The government on Friday announced an array of steps, including removal of withholding tax on Masala bonds, relaxation for foreign portfolio investors and curbs on non-essential imports to contain the widening current account deficit (CAD), which has widened to 2.4 percent of GDP in April-June, and check the rupee’s fall against the dollar.
Navneet Damani of Motilal Oswal Financial Services said, “The recent high is likely to pose short-term resistance to the pair and consolidation within support at Rs 70.80-71.30 and resistance at Rs 72.50-72.90 zone could be expected for the next 1-2 weeks.”
“Meanwhile, lower support is at Rs 70.50 and medium-term bias (for next 1-2 months) remains bullish above the same with a test of the ‘Cup & Handle’ target of 74.20 looking likely. Only sustained a break of Rs 70.50 would point towards a bigger correction in which case the pair could decline towards major support at Rs 68.50,” he added further.
Rupee in the last couple of sessions rose against the US dollar on the back of a report that the PM is going to hold an economic review meeting during the weekend. In the economic review meeting, the finance minister announced some steps to curb the volatility of the currency. The government plans to take measures to cut down “non-necessary” imports, ease overseas borrowing norms for the manufacturing sector and relax rules around banks raising masala bonds, or rupee-denominated overseas bonds, according to Motilal Oswal report.
Ajay Bodke, CEO PMS at Prabhudas Lilladher said, “The measures signal government’s intent to stem the panic that had gripped the currency market. However, the impact of most of these measures would be felt not immediately but over the next few months. What the government needs to focus on is how to address the structural deficiencies that have plagued export competitiveness of various sectors and what has hampered the indigenous development of sectors such as electronics and capital goods that has led to surging in their imports adversely impacting trade & current account deficit.”

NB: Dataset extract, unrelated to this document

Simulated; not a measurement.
{"formula": "In6WO12", "space_group": "R-3", "property": "point defect", "of": {"defect": "interstitial In"}, "method": {"name": "HSE06 supercell at one k-point, with the atoms relaxed from where r²SCAN left them after a search in PBEsol, and corrected for its size", "program": "VASP 6.6.1, with our DFT code for the band gap and the permittivities, and pydefect 0.10.1 for the correction", "known_error": "This sort of defect wasn't checked systematically, but donors' levels deeper than 0.1 eV were 0.3 eV from measured ones on average, and anion vacancies' 0.5 eV; those tests had no relaxation in the hybrid."}, "notes": ["Charges from +3 to −1 were calculated, in a supercell of 76 atoms whose images lie 9.5 Å apart. There, at one mean-value k-point, away from Γ, VASP relaxed 30 defect structures with PBEsol, and then, with r²SCAN, the best at each charge that the defect held. A relaxation stops, often at its first step in the second functional, once it is predicted to gain under 4 meV more in the first or 8 meV in the second, and that gain is counted. One that runs out of steps may have up to 50 meV left. The size correction (after Kumagai and Oba) uses a static permittivity of 18 to 45 by axis.", "Each charge's spin was chosen at a k-point that splits degenerate levels, and in PBEsol unless another came close there, so a higher one may be the true one. Only its likeliest places were calculated, so a lower one may have been missed. Only the nearest neighbours are listed, so longer bonds may be left out.", "In such a compound of W, HSE06's gap may be too wide as well as too narrow, and the levels' depths err with it.", "The remaining notes are on the crystal's structure and ground state.", "The gap in r²SCAN is typically 20 to 30% too narrow, by our tests."], "caution": "Some of these results are doubtful; see the notes after them.", "values": {"host_band_gap_eV": 3.76, "stable_charges": [3, 2, 1, 0], "further_charges_may_be_stable": true, "transition_levels": [{"charges": "+3/+2", "above_valence_band_eV": 3.39, "below_conduction_band_eV": 0.37}, {"charges": "+2/+1", "above_valence_band_eV": null, "below_conduction_band_eV": null}, {"charges": "+1/0", "above_valence_band_eV": null, "below_conduction_band_eV": null}], "capture_of_a_carrier": {"charge_before": 2, "captures": "hole", "zero_phonon_line_eV": 3.39, "relaxation_energy_eV": 1.0, "mean_phonon_energy_meV": 73, "huang_rhys_factor": 13.8, "classical_barrier_to_nonradiative_capture_eV": 1.43, "emission_peak_if_radiative_eV": 2.39, "emission_width_at_300_K_eV": 0.67}}, "structure": {"cell": {"a": 9.517, "c": 8.951}, "sites": [["In", "18f", 0.0331, 0.2492, 0.6442], ["W", "3a", 0, 0, 0], ["O", "18f", 0.0167, 0.1766, 0.8813], ["O", "18f", 0.0193, 0.2186, 0.3945]], "relaxed_in": "r²SCAN", "starting_structure": "a measured one from the Crystallography Open Database"}, "ground_state": {"method": "r²SCAN", "program": "our DFT code", "energy_above_hull_meV_per_atom": 7, "magnetic_order": "none"}, "notes_on_the_results": {"notes": ["VASP then relaxed the perfect cell and six of the defect's structures in HSE06, on the same lattice. The perfect cell's atoms moved by up to 0.02 Å, which gained 0.05 eV, and the defect's structures were given the same moves beforehand. The valence-band top is the perfect cell's highest level, moved by r²SCAN's step from its k-point to the true top. The gap of 3.76 eV is HSE06's by our DFT code on r²SCAN's structure, plus the 0.06 eV by which relaxing widened it at the cell's k-point. These values leave out spin–orbit coupling, which hardly changes the ground state's gap.", "A carrier that is widely spread in r²SCAN isn't shown to be localised in the hybrid. In so small a cell its exchange with itself and the size correction then make its level too deep, so that isn't settled.", "With r²SCAN, VASP also ran the states that are stable or nearly so in a larger supercell, of 152 atoms whose images lie 12.5 Å apart, but at a charge of +2, a carrier that was held in the first cell didn't stay localised there. So they all keep the first cell's energies, of which that state's is less sure than usual.", "As the Fermi level rises through the gap, the defect's charge goes from +3 to +2, then +1, then 0. (+3/+2) lies 3.39 eV above the valence-band top and 0.37 eV below the conduction-band bottom. (+2/+1) isn't settled, and came out 3.46 eV above the valence-band top and 0.30 eV below the conduction-band bottom. (+1/0) isn't settled: at a charge of 0, a further electron may well be held like the one before it, but this method can't show by how much. It isn't known whether the defect can turn negative.", "Counting from the valence-band top, the study from r²SCAN's energies, in HSE06's gap of 3.70 eV on r²SCAN's structure, has (+3/+2) at 3.19 eV; (+2/+1) not settled; (+1/0) not settled. That study's energy at a charge of +2 isn't plain r²SCAN's, whose self-interaction tends to spread a carrier. The trapped electron's energy is taken from its orbital, as calculated in the same structure without that carrier. Not all of that study's levels are settled.", "At a charge of +3, it has 6 O at 2.14 Å. At a charge of +2, with one unpaired electron and 82% of the atoms' spin on one W, it has 6 O at 2.12 to 2.17 Å. At a charge of +1, with two unpaired electrons and 81% of the atoms' spin on two W, it has 6 O at 2.14 to 2.17 Å.", "The defect's own relaxation in HSE06 gained 0.04 eV at +3, 0.04 eV at +2 and 0.13 eV at +1. With self-interaction taken out, the study in r²SCAN traps an electron 0.50 eV from the conduction-band bottom, at a charge of +2. Methods can differ by half an eV or more on such a carrier, even on one structure.", "At a charge of +2 the defect can capture a hole from the valence-band top, which frees 3.39 eV. The atoms then move, by 2.6 amu^½ Å in mass-weighted distance, and give 1.00 eV to phonons, so the emission peaks at 2.39 eV. Of that relaxation, 0.32 eV is the correction for the cell's size, mostly for the ions' polarisation beyond it. The motion and its forces are only those within the cell. By the forces that set off that motion, the phonons' mean energy is 73 meV, and so the Huang–Rhys factor is 14. That makes the band 0.64 eV wide at half its height in the cold, and 0.67 eV at 300 K. The two states' parabolas cross 1.4 eV up, which is the classical barrier to capture without light. Any error in HSE06's gap passes into these energies. Stiff modes rule the phonons' mean energy, so the Huang–Rhys factor is a lower bound. In our one test, HSE06 put the emission of C in GaN 0.6 eV too low.", "These further numbers aren't settled. States at a charge of 0 and −1 aren't counted, since a carrier is held only weakly or loosely, and a distortion that wasn't calculated might trap it. If they are counted, then by HSE06's own states, at +3, +2, +1, 0 and −1, (+1/0) lies 0.16 eV inside the conduction band, the uncounted state at a charge of −1 misses being stable by 0.95 eV and the uncounted state at a charge of 0 misses being stable by 0.16 eV. The energy of so spread an electron depends on the cell. At its one k-point, the perfect crystal's lowest empty level lies 0.64 eV above the conduction-band bottom, and the electron gains up to 0.14 eV by exchange with itself."]}, "run_times": {"this_property": ["Our DFT code, r²SCAN single point (19 atoms, 54 k-points): 5 s on 4 vCPUs (Intel Xeon 6975P-C).", "Our DFT code, HSE06 single point with band energies (19 atoms, 54 k-points, bands at 2 k-points): 58 s on 16 vCPUs (AMD EPYC).", "Our DFT code, r²SCAN single point with band energies (19 atoms, 100 k-points, bands at 4 k-points): 14 s on 4 vCPUs (Intel Xeon Platinum 8488C).", "Our DFT code, r²SCAN DFPT Γ-point phonons, permittivity and Born charges with their ground state (19 atoms, 81 k-points, further k-points of its own for the field's response): 52 s on 16 vCPUs (AMD EPYC).", "pydefect, finite-size charge corrections, 49 runs: 2 to 8 s each on 4 vCPUs, summing to 2.5 min.", "Its runs, timed or not, include those on the perfect crystal, and the semilocal search for the defect's structures."]}}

“Lastly, rather than focusing primarily on how to fund the growing CAD policymakers need to think on how to contain it. Many countries with growing twin deficits are experiencing a meltdown in their currencies, rising bond yields and swooning equity markets in these times of heightened risk aversion. A government must strictly adhere to fiscal prudence & its budgeted deficit target as well as resist the urge to embrace populism in an election year or else the typhoon of tumult is bound to batter the Indian shores again, he said further.